Does each of these statements agree with the text about reactions to Jeff Bezos's bushfire donation? For each one, answer yes or no and quote the deciding words of the text exactly.
(a) Some Twitter users said the donation was larger than Kylie Jenner's.
(b) The writer thinks a political blame game is worth the nation's time.
(c) The writer holds that getting bitter will deter people from finding viable solutions.

[READING PASSAGE]
/---
Headlines read “Jeff Bezos Is Graciously Contributing 0.00059% Of His Net Worth To Bushfire Relief Efforts” and “Cheap Billionaire Jeff Bezos Donates Five Minutes of Income to Devastating Australian Bushfires Recovery”. Others took to social media; “It’s the equivalent of someone worth $50,000 donating 29 cents. And it’s not even his money—it’s Amazon’s.”
Twitter users were even calling the donation ‘insulting’, as well as referencing the fact it was less than Kylie Jenner’s and that of other celebrities.
I understand that we are suffering great pain as a nation, but this kind of ‘witch hunt’ is not worth our time. And neither is a political blame game.
It’s impossible for someone to be accountable for this unprecedented disaster — and perhaps someone will have to wear it — but blame manifests from hurt and finding culpability will only give us empty answers.
During this time, we need to be having conversations about how love conquers all and how we can construct and share ideas to find a collaborative solution.
These kinds of cynical discussions have dangerous cultural implications. We want to get better, not bitter.
Getting bitter will only serve as a deterrent from finding viable solutions, as well as setting a negative precedent for how we deal with the next crisis we face as a nation. It is also not true to our famously easy-going and accepting nature.
\---
[AVAILABLE DATA]
/---
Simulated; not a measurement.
{"formula": "RbTiO(PO4)", "space_group": "Pna2_1", "property": "the elastic constants, and the bulk, shear and Young's moduli", "method": {"name": "small strains, starting from the crystal as relaxed in vdW-DF3-opt2", "program": "VASP 6.6.1", "run_in": "vdW-DF3-opt2", "as_run": ["VASP strained the relaxed crystal, in vdW-DF3-opt2."], "in_general": "The cell is strained slightly along each independent direction, its atoms are relaxed, and the elastic constants are read from the stresses, in the ground state's own method and magnetic order. The moduli are Hill's means for a dense polycrystal at 0 K. They say how a perfect crystal gives at first, and nothing of when it yields or breaks. Our DFT code, VASP or ABINIT gives the forces and stresses, and our own scripts fit the constants to them. Outside our DFT code they also relax the atoms, and they correct VASP's stress for its cutoff."}, "notes": ["VASP strained the relaxed crystal, in vdW-DF3-opt2."], "structure": {"cell": {"a": 12.979, "b": 6.52, "c": 10.56}, "sites": [["Rb", "4a", 0.1067, 0.1909, 0], ["Rb", "4a", 0.1163, 0.7824, 0.2481], ["Ti", "4a", 0.1279, 0.4992, 0.5677], ["Ti", "4a", 0.2465, 0.7624, 0.8173], ["P", "4a", 0.0006, 0.3333, 0.3128], ["P", "4a", 0.1797, 0.0031, 0.5604], ["O", "4a", 0.0128, 0.481, 0.4251], ["O", "4a", 0.0127, 0.5402, 0.6888], ["O", "4a", 0.0949, 0.8077, 0.8341], ["O", "4a", 0.0986, 0.2001, 0.293], ["O", "4a", 0.1118, 0.1926, 0.5891], ["O", "4a", 0.1132, 0.8129, 0.5296], ["O", "4a", 0.2202, 0.4603, 0.4308], ["O", "4a", 0.2224, 0.5511, 0.6844], ["O", "4a", 0.2484, 0.4605, 0.1749], ["O", "4a", 0.2477, 0.5434, 0.9452]], "relaxed_in": "vdW-DF3-opt2", "starting_structure": "a measured one from the Crystallography Open Database"}, "values": {"bulk_modulus_in_GPa": 86, "shear_modulus_in_GPa": 53, "Young's_modulus_in_GPa": 131}, "notes_on_the_results": {"notes": ["Elastic constants in GPa (atoms relaxed under strains of about 1%, x along a and y in the plane of a and b): C₁₁ = 161, C₁₂ = 42.1, C₁₃ = 47.0, C₂₂ = 159, C₂₃ = 56.7, C₃₃ = 164, C₄₄ = 54.1, C₅₅ = 53.0, C₆₆ = 44.8.", "A polycrystal, by Hill's mean: bulk modulus 86.1 GPa, shear modulus 52.7 GPa, Young's modulus 131 GPa, Poisson's ratio 0.25."]}, "run_times": {"this_calculation": ["The learned potential PET-OMat, finite-difference Hessian to precondition DFT's relaxation, 7 runs (64 atoms): 20 to 51 s each on 4 vCPUs, summing to 5.2 min.", "VASP, vdW-DF3-opt2 relaxation in a fixed cell for the elastic constants, 7 runs (64 atoms, 24 k-points): from 30 min (2 steps) to 96 min (5 steps) on 32 vCPUs, summing to 7.4 h.", "Together these used 238 vCPU-hours."]}}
\---
[RESPONSE TO THIS EXERCISE]
(a) No: "it was less than Kylie Jenner’s"
(b) No: "this kind of ‘witch hunt’ is not worth our time. And neither is a political blame game."
(c) Yes: "Getting bitter will only serve as a deterrent from finding viable solutions"